White House press secretary Sarah Huckabee Sanders said Wednesday that there is “no discussion or consideration” of presidential pardons for former aides Paul Manafort and Michael Flynn.
Asked multiple times about the prospect of pardons for Flynn or Manafort at her Wednesday press briefing, Sanders repeatedly referred reporters to the statement from Cobb and said “there would be no reason for me to have had a conversation with the president about that because that is currently not being discussed at the White House.”
“The president has the authority to pardon individuals, but you're asking me about a specific case in which it hasn't been discussed so I would not have brought that up with him,” Sanders said Wednesday.
The New York Times reveals John Dowd, President Trump's lead attorney who just resigned last week, approached legal counsel for both Paul Manafort and Michael Flynn and floated the idea of presidential pardons last year. It cites "three people with knowledge of the discussions."
The discussions came as the special counsel was building cases against both men, and they raise questions about whether the lawyer, John Dowd, was offering pardons to influence their decisions about whether to plead guilty and cooperate in the investigation.
The talks suggest that Mr. Trump’s lawyers were concerned about what Mr. Flynn and Mr. Manafort might reveal were they to cut a deal with the special counsel, Robert S. Mueller III, in exchange for leniency. Mr. Mueller’s team could investigate the prospect that Mr. Dowd made pardon offers to thwart the inquiry, although legal experts are divided about whether such offers might constitute obstruction of justice.
The NYT says Dowd spoke with Flynn's lawyer, Robert Kelner, last summer "at a time when a grand jury was hearing evidence against Mr. Flynn on a range of potential crimes." Flynn agreed to cooperate with Special Counsel Robert Mueller in late November and pleaded guilty to lying to the FBI in December.
Mr. Dowd has said privately that he did not know why Mr. Flynn had accepted a plea, according to one of the people. He said he had told Mr. Kelner that the president had long believed that the case against Mr. Flynn was flimsy and was prepared to pardon him, the person said.
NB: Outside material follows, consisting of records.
ML-r2SCAN+rVV10 predicts that non-crystalline B–Si–O–N (26.5 at.% B, 14.2 at.% Si, 41.5 at.% O and 17.8 at.% N) (remark: a learned potential made the glass) has a mass density of 2.09 g/cm3.

ML-r2SCAN with HSE06 band edges predicts that the TiP/ZnO(0001) contact (remark: this method failed a lab check) has a Schottky barrier Φ_n of -0.76 eV.

ML-r²SCAN predicts that Na6In2Hg3Ge5Se14 (P2/c, No. 13) has an estimated energy gap of 1.00 eV.

ML-r²SCAN gives PbScO3 (Pm-3m, No. 221) a formation energy from the elements of -2.28 eV per atom.

ML-r2SCAN+rVV10 with HSE06 band edges gives Fe at the Sr position (FeSr) in SrTe (Fm-3m, No. 225) (in the growth that favours it most) (remark: further charges may be stable) a midgap formation energy of 1.71 eV.

ML-r²SCAN predicts that the (013) surface plane of YPdAl (Imma, No. 74) has a work function of 3.54 eV.

ML-r²SCAN gives LaY3Mg2C4 (P3, No. 143) a room-temperature resistivity of 88 μΩ-cm.

ML-r²SCAN predicts that Ta and W on each other's sites in W5Ta3 (I4/mcm) (charge: 0) has a site-exchange energy for two neighboring atoms of -0.07 eV.

ML-r²SCAN predicts that SmNbO4 (C2/c, No. 15) has a high-frequency dielectric constant of 4.50.

ML-r2SCAN+U, with HSE06's ε∞ gives Ni2Cu(PO4)2 (P2_1/c, No. 14) a static dielectric constant of 6.6.

ML-HSE06 gives NaGd2Mn2V3Te11 (P4mm, No. 99) an estimated energy gap of 0.00 eV.

ML-r²SCAN gives ordered K0.75Li0.25CN (R3c, No. 161) a high-frequency dielectric constant of 2.18.

ML-r²SCAN gives the (111) surface plane of BaRhPdSb2 (P4/nmm, No. 129) a surface energy γ of 0.80 J/m².

ML-r²SCAN predicts that Ni3PtGe4 (P2_1/m, No. 11) (remark: without LO-TO splitting) has an ω_max(Γ) of 282 cm^-1.

ML-RPBE predicts that the (010) surface plane of CuBaF4 (Cmmm, No. 65) has a DFT-RPBE CH3 adsorption energy of 1.26 eV.

ML-r2SCAN and HSE06 gives LiBC2O4F2 (Cmcm, No. 63) a static dielectric constant of 3.69.

ML-HSE06 predicts that CaZn2F12 (P-4m2, No. 115) has a high-frequency dielectric constant of 2.64.

ML-r²SCAN predicts that a neutral vacancy on the O sublattice (VO) in Pr7InNb8O32 (C2, No. 5) (O-rich) has an energy of formation of 4.90 eV.

ML-r2SCAN+rVV10 gives the (001) surface plane of LiZn2InTe4 (I-42m, No. 121) an ionisation energy of 5.45 eV.

ML-HSE06 gives the (100) surface of Li3ErI6 (C2) (from the bulk band edges) (remark: 4f levels left out) an ionisation energy of 7.05 eV.

ML-r2SCAN+rVV10 gives Ba2Pt4AgBi3 (P-4m2, No. 115) an estimated energy gap of 0.00 eV.

ML-r2SCAN+rVV10 predicts that non-crystalline BiGeTeSe (atomic ratio Bi:Ge:Te:Se = 18:37:26:19) (remark: a learned potential made the glass) has a Young's modulus (Y) of 28.3 GPa.

ML-r2SCAN+rVV10 gives Sr2LaAlN (P4/mmm, No. 123) an estimated energy gap of 0.00 eV.

ML-r2SCAN+rVV10 gives Se14H8O2 (P2_1/c, No. 14) an estimated energy gap of 1.76 eV.

ML-r2SCAN on a learned potential's paths predicts that Mg diffusing interstitially in MgSnGeO5 (P-1, No. 2) (ion charge: 2, path: the easiest) has a migration energy barrier of 0.91 eV.

ML-r2SCAN with HSE06 band edges predicts that the CaGe/GaSb(110) contact (remark: this method failed a lab check) has a Schottky barrier Φ_n of 0.23 eV.

ML-r²SCAN predicts that largely disordered Pt3Sr on amorphous ZrO2 with 2 O/nm² between them (remark: a learned potential made the glass; this method failed a lab check) has an EWF of 4.51 eV.

ML-r²SCAN gives MnHf2S6 (P6/mmm, No. 191) a shear modulus of elasticity of 20.2 GPa.

ML-HSE06 gives SrY2WO7 (P2_1/c, No. 14) a high-frequency dielectric constant of 4.02.

ML-HSE06 + SOC gives an Al0.6875Ga0.3125P0.0625Sb0.9375/In0.6875Al0.25Ga0.0625As0.6875Sb0.3125 heterostructure grown on InAs(110) (remark: this method failed a lab check) a conduction band offset of In0.6875Al0.25Ga0.0625As0.6875Sb0.3125 with respect to Al0.6875Ga0.3125P0.0625Sb0.9375 of -0.92 eV.

ML-r²SCAN gives BaSb5 (Pnma, No. 62) a plasma energy of 2.92 eV.

ML-r2SCAN+rVV10 gives the (001) surface of Rb2HfF6 (C2/c) a surface energy γ of 0.40 J/m².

The pardon discussion with Mr. Manafort’s attorney, Reginald J. Brown, came before his client was indicted in October on charges of money laundering and other financial crimes. Mr. Manafort, the former chairman of Mr. Trump’s presidential campaign, has pleaded not guilty and has told others he is not interested in a pardon because he believes he has done nothing wrong and the government overstepped its authority. Mr. Brown is no longer his lawyer.
The Times does not know if Dowd discussed the pardons with the president, and Dowd is denying the news. So are the president's remaining attorneys.
“There were no discussions. Period,” Mr. Dowd said. “As far as I know, no discussions.”
“Never during the course of my representation of the president have I had any discussions of pardons of any individual involved in this inquiry,” Jay Sekulow, a lawyer for Mr. Trump, said on Wednesday.
Ty Cobb, the White House lawyer dealing with the investigation, added, “I have only been asked about pardons by the press and have routinely responded on the record that no pardons are under discussion or under consideration at the White House.”
But President Trump reportedly has raised the issue of possible pardons with members of his administration.
During interviews with Mr. Mueller’s investigators in recent months, current and former administration officials have recounted conversations they had with the president about potential pardons for former aides under investigation by the special counsel, according to two people briefed on the interviews.
In one meeting with lawyers from the White House Counsel’s Office last year, Mr. Trump asked about the extent of his pardon power, according to a person briefed on the conversation. The lawyers explained that the president’s powers were broad, the person said.